The paper introduces a computational framework using Hodge Laplacian zero modes to track topological feature transport in parameter-dependent data, enabling detection of reorganization and memory effects that persistence diagrams miss. Numerical experiments show the method detects tracking instability and distinguishes systems with nearly identical persistence diagrams.

We propose a practical computational framework for detecting structural changes in parameter-dependent topological data. In many applications, such as time-series data analysis, anomaly detection, and monitoring of systems under changing control parameters, persistence diagrams describe the birth and death of topological features at each parameter value, but they do not fully capture how these features are reorganized over time.
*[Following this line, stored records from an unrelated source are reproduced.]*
DFT results

At the PBEsol on rescaled r2SCAN geometries level, a free-standing 0.77 nm thick (100) film of cubic Ir (space group Fm-3m, No. 225) (slab of 4 atomic layers, ordered Cl adlayer (6.7 atoms/nm²) on the top surface) (remark: not checked against measurements) shows an adsorption energy per Cl atom (against ½ Cl2, negative if bound, without zero-point energy) of -2.14 eV.

At the RPBE on rescaled r2SCAN geometries level, a free-standing 0.63 nm thick (100) film of Mo (space group Im-3m) (4 atomic layers, with 10.1 Cl atoms/nm² adsorbed in an ordered layer on the top face) (remark: not checked against measurements; the adsorbed atoms are so close that they probably repel and overlap) shows an adsorption energy per Cl atom (against ½ Cl2, negative if bound, without zero-point energy) of -2.34 eV.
* MgZn<sub>5</sub>S<sub>5</sub>Se (#160): HSE06 computed max. energy gap near E<sub>F</sub> 2.716 eV, computed HOMO-LUMO energy gap ΔE<sub>HL</sub> 2.716 eV
* NbRu<sub>3</sub>(0001) surface (#194), film 6.5 angstroms in thickness: rev-vdW-DF2 (remark: doubtful: it includes the strain energy of another functional's geometry) surface energy γ 2.65 J m-2
* Mg<sub>2</sub>RhAu (#225), neutral Rh antisite on the Au site, simulation box of 32 atoms: HISS electronic DOS in a window of about ±0.4 eV centered on the Fermi energy 0.233 states/eV per atom
* Y<sub>3</sub>Sc<sub>5</sub>N<sub>8</sub> (#8), S incorporated on the N sublattice (site 4 of 8), 1 out of 16: r²SCAN cell parameter a 21.77 angstrom, unit-cell parameter b 3.327 angstrom, c-axis length 5.753 angstrom, average bond length at the dopant site (6 nearest neighbors) 2.489 angstrom, volumetric strain based on volume per atom 2.905 %
* NbIrIn(10-10) surface (#189), film 6.7 angstroms in thickness: PBEsol surface energy γ 2.27 J m-2
* Ba<sub>2</sub>Mg<sub>3</sub>Si<sub>4</sub> (#2), Zr incorporated on the Ba sublattice (14-fold site), 1 out of 8: r2SCAN+SOC (remark: doubtful: it includes the strain energy of another functional's geometry) energy of substitution 2.37 eV
* Mg<sub>2</sub>CrMn<sub>3</sub>S<sub>8</sub> (#166), As incorporated on the S sublattice (next to 1 Mg and 3 Mn), 1 out of 16: LDA (remark: doubtful: it includes the strain energy of another functional's geometry) energy of substitution -0.96 eV
* Y<sub>9</sub>In<sub>3</sub>N<sub>2</sub> (#164), Sn incorporated on the In sublattice (site 2 of 2), 1 out of 6: r2SCAN+rVV10 electronic DOS in a window of about ±0.4 eV centered on the Fermi energy 0.713 states/eV per atom
* Hf4ZrS9Se (P3m1), neutral Hf interstitial, 60-atom cell, from the pure elements: r²SCAN (remark: doubtful: it includes the strain energy of another functional's geometry) formation energy E<sub>f</sub> -0.97 eV
* NiAgAl<sub>2</sub> (#123), neutral Ni antisite on the Al site, 32-atom host supercell, chemical potentials taken from the elemental phases: PBEsol formation energy E<sub>f</sub> 0.31 eV
* SrAgBi(110) surface (#216), film 12.5 angstroms in thickness: LDA electron affinity (EA) 3.79 eV
* Pd5Au (C2/m): HSE12 electronic DOS in a window of about ±0.2 eV centered on the Fermi energy 1.067 states/eV per atom
* Rb<sub>2</sub>CdFCl<sub>3</sub> (#71), Na incorporated on the Rb sublattice, 1 out of 10: MACE-MPA-0 (machine-learned potential) energy of substitution 0.73 eV
* In<sub>2</sub>GaTe<sub>2</sub>Se(100) surface (#44), film 6.3 angstroms in thickness: r²SCAN electronic DOS in a window of about ±0.2 eV centered on the Fermi energy 0.350 states/eV per atom
* SrBeF4 (P21/c), Ga substituting for Be, 1 in 8: PBEsol (remark: doubtful: two programs disagree under PBEsol) largest local magnetic moment (spin contribution) 0.172 Bohr magnetons
* Ba<sub>6</sub>Ga<sub>5</sub>O (#167), neutral Ba vacancy, simulation box of 24 atoms: r²SCAN displacement d<sub>max</sub> of the most displaced host atom 0.383 angstrom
Simulation summary

LaPbAlTiO6 in P4/nmm, no. 129 was studied in MACE-MPA-0 (machine-learned potential), where its bulk modulus equals 184 GPa.

Within GGA-PBEsol, NbMnIrNi in Pmm2, no. 25 (+1% uniaxial strain along [100]) is found to have a magnetic moment of 0.0 μB per atom.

First-principles data

r2SCAN with HSE06 band edges run on trigonal GaInAg2O4 in P-3m1, Sr_Ag defect, in equilibrium with the phases into which the crystal would decompose finished: ΔEf(q = +1) with the Fermi energy at the VBM = 1.05 eV, ΔEf(q = 0) with the Fermi energy at the VBM = 2.76 eV
r2SCAN+rVV10 with HSE06 band edges run on trigonal Zn2CaSb2 in P-3m1, H_i defect, in the growth that favours it most (remark: further charges may be stable) finished: ΔEf(q = +1) with the Fermi energy at the VBM = 1.65 eV, ΔEf(q = -1) with the Fermi energy at the VBM = 1.70 eV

{"compound": "Pd12InSn3", "space_group": "P4/mmm", "method": "DFT (r2SCAN)", "reflectance at a wavelength of 450 nm [%]": 63, "reflectance at a wavelength of 550 nm [%]": 66, "reflectance at a wavelength of 633 nm [%]": 67, "reflectance at a wavelength of 650 nm [%]": 68}
{"compound": "FePt4", "space_group": "I4/m", "method": "DFT (r2SCAN)", "reflectance at a wavelength of 450 nm [%]": 67, "reflectance at a wavelength of 550 nm [%]": 69, "reflectance at a wavelength of 633 nm [%]": 70, "reflectance at a wavelength of 650 nm [%]": 71}
{"compound": "Al3Au2HfIrTi2", "space_group": "Amm2", "method": "DFT (r2SCAN)", "reflectance at a wavelength of 450 nm [%]": 50, "reflectance at a wavelength of 550 nm [%]": 52, "reflectance at a wavelength of 633 nm [%]": 56, "reflectance at a wavelength of 650 nm [%]": 56}
{"compound": "Sr2MgRh3Zn4", "space_group": "P-4m2", "method": "DFT (r2SCAN)", "reflectance at a wavelength of 450 nm [%]": 52, "reflectance at a wavelength of 550 nm [%]": 58, "reflectance at a wavelength of 633 nm [%]": 58, "reflectance at a wavelength of 650 nm [%]": 59}
{"compound": "Cu2PdZr2", "space_group": "P4/mbm", "method": "DFT (r2SCAN)", "reflectance at a wavelength of 450 nm [%]": 47, "reflectance at a wavelength of 550 nm [%]": 41, "reflectance at a wavelength of 633 nm [%]": 52, "reflectance at a wavelength of 650 nm [%]": 53}
{"compound": "BeNi2Si2", "space_group": "P-3m1", "method": "DFT (r2SCAN)", "reflectance at a wavelength of 450 nm [%]": 46, "reflectance at a wavelength of 550 nm [%]": 40, "reflectance at a wavelength of 633 nm [%]": 40, "reflectance at a wavelength of 650 nm [%]": 40}
{"compound": "AsC2Hf4Zn", "space_group": "P-6m2", "method": "DFT (r2SCAN)", "reflectance at a wavelength of 450 nm [%]": 37, "reflectance at a wavelength of 550 nm [%]": 38, "reflectance at a wavelength of 633 nm [%]": 35, "reflectance at a wavelength of 650 nm [%]": 34}
{"compound": "AuCaSi3Sr", "space_group": "Fmmm", "method": "DFT (r2SCAN)", "reflectance at a wavelength of 450 nm [%]": 47, "reflectance at a wavelength of 550 nm [%]": 42, "reflectance at a wavelength of 633 nm [%]": 39, "reflectance at a wavelength of 650 nm [%]": 39}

{"formula": "Ti₃VC₃N", "sg": "R3m", "xc": "HSE06", "density of states within about 0.2 eV of the Fermi level [states/eV per atom]": 0.234}
{"formula": "Zr₆GaZn", "sg": "P6̄m2", "xc": "r2SCAN", "density of states within about 0.2 eV of the Fermi level [states/eV per atom]": 1.002}
{"formula": "Zr3AlC2N2", "sg": "P3m1", "case": "on the lattice of Nb3AlC2N2", "xc": "HSE06", "density of states within about 0.2 eV of the Fermi level [states/eV per atom]": 0.403}
{"formula": "SrMn₂As₂", "sg": "P3̄m1", "expt.": "SrMn2As2 (trigonal CaAl2Si2-type, P-3m1): ordered moment = 3.6 μB (for Mn, neutron diffraction)", "xc": "PBEsol+SOC", "remark": "not the ground state", "density of states within about 0.2 eV of the Fermi level [states/eV per atom]": 0.743, "largest spin moment on one atom [μB]": 2.346, "largest orbital moment on one atom, in size [μB]": 0.020}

First-principles data

## Sn2ZrTiO6 [Pmm2], +1.5% uniaxial strain along [010]
DFT-r2SCAN results
computed minimum direct band gap: 1.832 eV

## lithium aluminum disulfide (LiAlS2) [P3m1]
GW (G0W0 from PBE) results
computed minimum direct band gap: 3.286 eV

## nickel disilicide (NiSi2) [Fm-3m], +3% biaxial strain in the (111) plane
vdW-DF-C09 results
N(EF): 0.317 states/eV per atom
mean Fermi velocity ⟨vF⟩: 6.642 10⁵ m/s
mean biaxial stress (tension positive): 7.304 GPa

## CuH4VO4 [P-1]
r²SCAN+rVV10 results
remark: doubtful: it includes the strain energy of another functional's geometry
formation energy from the elements: -1.31 eV per atom

## K2TaSbO6 [Fm-3m]
DFT-r2SCAN results
lowest zone-center optical phonon frequency (negative if imaginary): 155.6 cm⁻¹
relative permittivity εr (electronic contribution, averaged over directions): 4.183
zero-frequency electronic refractive index (directional average): 2.045
Δn (ne − no): 0.000

## K3ScCl6 [Fm-3m]
DFT-HSE06 results
computed bandgap energy: 5.65 eV

## Ga3Al3N5As [Cm], +2% biaxial strain in the (001) plane
MACE-MPA-0 (machine-learned potential) results
strain energy: 7.836 meV/atom
mean biaxial stress (tension positive): 4.784 GPa

## cubic zinc sulfide
PW91 results
computed bandgap energy: 1.98 eV
measured: band gap 3.66 eV (β)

tetragonal BaO₂, +4.5% shear strain between [110] and [001] / DFT (r2SCAN) (remark: doubtful) / distance from barium to the closest atom in its first coordination shell: 2.685 angstrom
First-principles data

PbSnSe₂ in R3̄m by r²SCAN+rVV10 -> theoretical density 7.20 g/cm^3, ΔE vs. competing phases 26 meV atom⁻¹, cohesive energy (E_coh) 3.54 eV atom⁻¹
CdZnSb₄ in F222 by r²SCAN+rVV10 -> theoretical density 6.29 g/cm^3, ΔE vs. competing phases 45 meV atom⁻¹, cohesive energy (E_coh) 2.38 eV atom⁻¹
CaMgZn₂Si₂ in P6̄m2 by r2SCAN -> theoretical density 3.74 g/cm^3, ΔE vs. competing phases 91 meV atom⁻¹, cohesive energy (E_coh) 2.93 eV atom⁻¹, DOS(E_F) 0.21 per eV per atom
L10 CoNi in P4/mmm by r2SCAN -> theoretical density 9.19 g/cm^3, ΔE vs. competing phases 3 meV atom⁻¹, cohesive energy (E_coh) 4.70 eV atom⁻¹, DOS(E_F) 0.62 per eV per atom
HgCdSiTe₄ in I4̄ by r²SCAN+rVV10 -> theoretical density 6.29 g/cm^3, cohesive energy (E_coh) 2.65 eV atom⁻¹
GaGeTe₂ in R3m by r²SCAN+rVV10 -> theoretical density 5.67 g/cm^3, ΔE vs. competing phases 50 meV atom⁻¹, cohesive energy (E_coh) 3.23 eV atom⁻¹
Sc2ReAg2 in I4/mmm by r2SCAN -> theoretical density 9.02 g/cm^3, cohesive energy (E_coh) 4.45 eV atom⁻¹, DOS(E_F) 0.631 per eV per atom
KCu₂As in P4/nmm by r2SCAN -> theoretical density 4.27 g/cm^3, ΔE vs. competing phases 43 meV atom⁻¹
La2CuSi3 in P-6m2 by r2SCAN -> theoretical density 5.49 g/cm^3, ΔE vs. competing phases 97 meV atom⁻¹, cohesive energy (E_coh) 5.01 eV atom⁻¹, DOS(E_F) 0.47 per eV per atom
CoNiBe₂ in P4/mmm by r2SCAN -> theoretical density 6.59 g/cm^3, ΔE vs. competing phases -1 meV atom⁻¹, cohesive energy (E_coh) 4.59 eV atom⁻¹, DOS(E_F) 0.39 per eV per atom
ThZr(CN₂)N₂ in Pm by r2SCAN -> theoretical density 5.47 g/cm^3, ΔE vs. competing phases 31 meV atom⁻¹, cohesive energy (E_coh) 6.76 eV atom⁻¹
HfTaSb in I4/mmm by r2SCAN -> theoretical density 12.84 g/cm^3, ΔE vs. competing phases 10 meV atom⁻¹, cohesive energy (E_coh) 6.03 eV atom⁻¹, DOS(E_F) 0.40 per eV per atom
LiIrAuIn₄ in P4/mmm by PBE -> theoretical density 9.83 g/cm^3, ΔE vs. competing phases -12 meV atom⁻¹, cohesive energy (E_coh) 3.33 eV atom⁻¹, DOS(E_F) 0.38 per eV per atom
Rb₃Ta₂AsS₁₁ in Cc by r²SCAN+rVV10 -> theoretical density 3.96 g/cm^3, ΔE vs. competing phases -19 meV atom⁻¹, cohesive energy (E_coh) 4.30 eV atom⁻¹
Au₃Tl₂Sb₂ in P2/m by r2SCAN -> theoretical density 10.59 g/cm^3, cohesive energy (E_coh) 2.82 eV atom⁻¹, DOS(E_F) 0.277 per eV per atom
thiospinel CuTi₂S₄ in Fd3̄m by r2SCAN -> theoretical density 3.83 g/cm^3, ΔE vs. competing phases -35 meV atom⁻¹, cohesive energy (E_coh) 4.93 eV atom⁻¹, DOS(E_F) 0.48 per eV per atom
Mg₂Zn₃Se₅ in R3m by PBE -> theoretical density 4.27 g/cm^3, ΔE vs. competing phases 12 meV atom⁻¹, cohesive energy (E_coh) 2.86 eV atom⁻¹
CaPt₂Zn₂ in I4/mmm by PBEsol -> theoretical density 10.21 g/cm^3, DOS(E_F) 0.36 per eV per atom
CaLaAlO₄ in I4mm by r2SCAN -> theoretical density 5.30 g/cm^3, ΔE vs. competing phases 29 meV atom⁻¹, cohesive energy (E_coh) 6.47 eV atom⁻¹
NbWO₅(OH) in P1 by r²SCAN+rVV10 -> theoretical density 5.93 g/cm^3, ΔE vs. competing phases 22 meV atom⁻¹, cohesive energy (E_coh) 6.18 eV atom⁻¹
CsBi₃S₅ in Pnma by r²SCAN+rVV10 -> theoretical density 5.88 g/cm^3, ΔE vs. competing phases -11 meV atom⁻¹, cohesive energy (E_coh) 3.34 eV atom⁻¹
hexagonal FeInO3 in P63/mmc by r²SCAN+U -> theoretical density 6.14 g/cm^3, ΔE vs. competing phases 12 meV atom⁻¹
Ti₂WGe₂ in Pmc2₁ by r2SCAN -> theoretical density 9.09 g/cm^3, ΔE vs. competing phases 139 meV atom⁻¹, cohesive energy (E_coh) 5.41 eV atom⁻¹, DOS(E_F) 0.29 per eV per atom
Cs₂Mo₃P₃ in P6̄m2 by r²SCAN+rVV10 -> theoretical density 5.13 g/cm^3, ΔE vs. competing phases 80 meV atom⁻¹, cohesive energy (E_coh) 4.26 eV atom⁻¹, DOS(E_F) 0.58 per eV per atom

To address this limitation, we represent homological features by zero modes of the ordinary combinatorial Hodge Laplacian and track the corresponding feature spaces in a common ambient chain space. This allows us to compute curvature and holonomy as descriptors of local reorganization and accumulated memory in evolving topological structures. Curvature highlights parameter regions where homological features mix or change rapidly, while holonomy summarizes the net effect of such changes after a closed cycle. We also establish stability estimates showing that these descriptors are robust under perturbations of the Hodge Laplacian on regular regions. Numerical experiments on controlled time-dependent point-cloud data show that the proposed method detects tracking instability, distinguishes systems with nearly identical persistence diagrams, and captures cycle-level memory invisible to pointwise feature matching. These results suggest that zero-mode transport geometry can serve as a useful computational tool for analyzing dynamic topological data.